Search the material for "charge" and copy each line in which it is found.

* DATASET CONTENT *
──────────────────────────────

DFT results

* AlB2-type CrB₂, -1% biaxial strain in the (0001) plane: DFT (r2SCAN) density of states N(E) averaged over approximately E_F ± 0.2 eV 0.364 states/eV per atom, mean Fermi velocity ⟨v_F⟩ 3.510 10⁵ m/s, spin polarisation near the Fermi level 67.90 %, maximum local spin moment 2.081 μ_B; vs expt.: CrB2 (P6/mmm): ordered moment 0.5 μB (for Cr, in a cycloidal order, by neutron scattering, on a very thin sample)
* PtPd₂Te₃Se₃ (P3m1): DFT (PBEsol) density of states N(E) averaged over approximately E_F ± 0.2 eV 0.424 states/eV per atom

Within r²SCAN+U, RaCuTe₂O₇ [Ama2, #40] is found to have an energy above hull of 0.0 meV/atom, a density of 6.82 g/cm³ and a formation energy with spin-orbit coupling of -1.592 eV/atom.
First-principles data

Q: What does HISS give for an interstitial H atom near the interface of a GeO2 layer on Ge(001) (1.7 Å into the amorphous GeO2 from interface 1, bonded to 1 O at charge +1, bonded to 1 H at charge -1) (remark: one site in one model; shallow levels aren't counted; its rebonding leaves an atom further out short of a bond; the defect moves or rebonds away from this site; its depth differs with its charge)?
A: The charge state of lowest formation energy with EF at the germanium valence band edge is 1 e and the stable charge state at the Ge CBM is -1 e.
Within r2SCAN+rVV10, MoCr$_{7}$ [I4/mmm] is found to have an average volume per atom of 11.8 Å^3/atom.

Within PET-MAD-S 1.6 (machine-learned potential), In3AlP2Sb2 [Pmm2] is found to have an average volume per atom of 28.6 Å^3/atom.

──────────────────────────────

* EXERCISE OUTPUT *
Q: What does HISS give for an interstitial H atom near the interface of a GeO2 layer on Ge(001) (1.7 Å into the amorphous GeO2 from interface 1, bonded to 1 O at charge +1, bonded to 1 H at charge -1) (remark: one site in one model; shallow levels aren't counted; its rebonding leaves an atom further out short of a bond; the defect moves or rebonds away from this site; its depth differs with its charge)?
A: The charge state of lowest formation energy with EF at the germanium valence band edge is 1 e and the stable charge state at the Ge CBM is -1 e.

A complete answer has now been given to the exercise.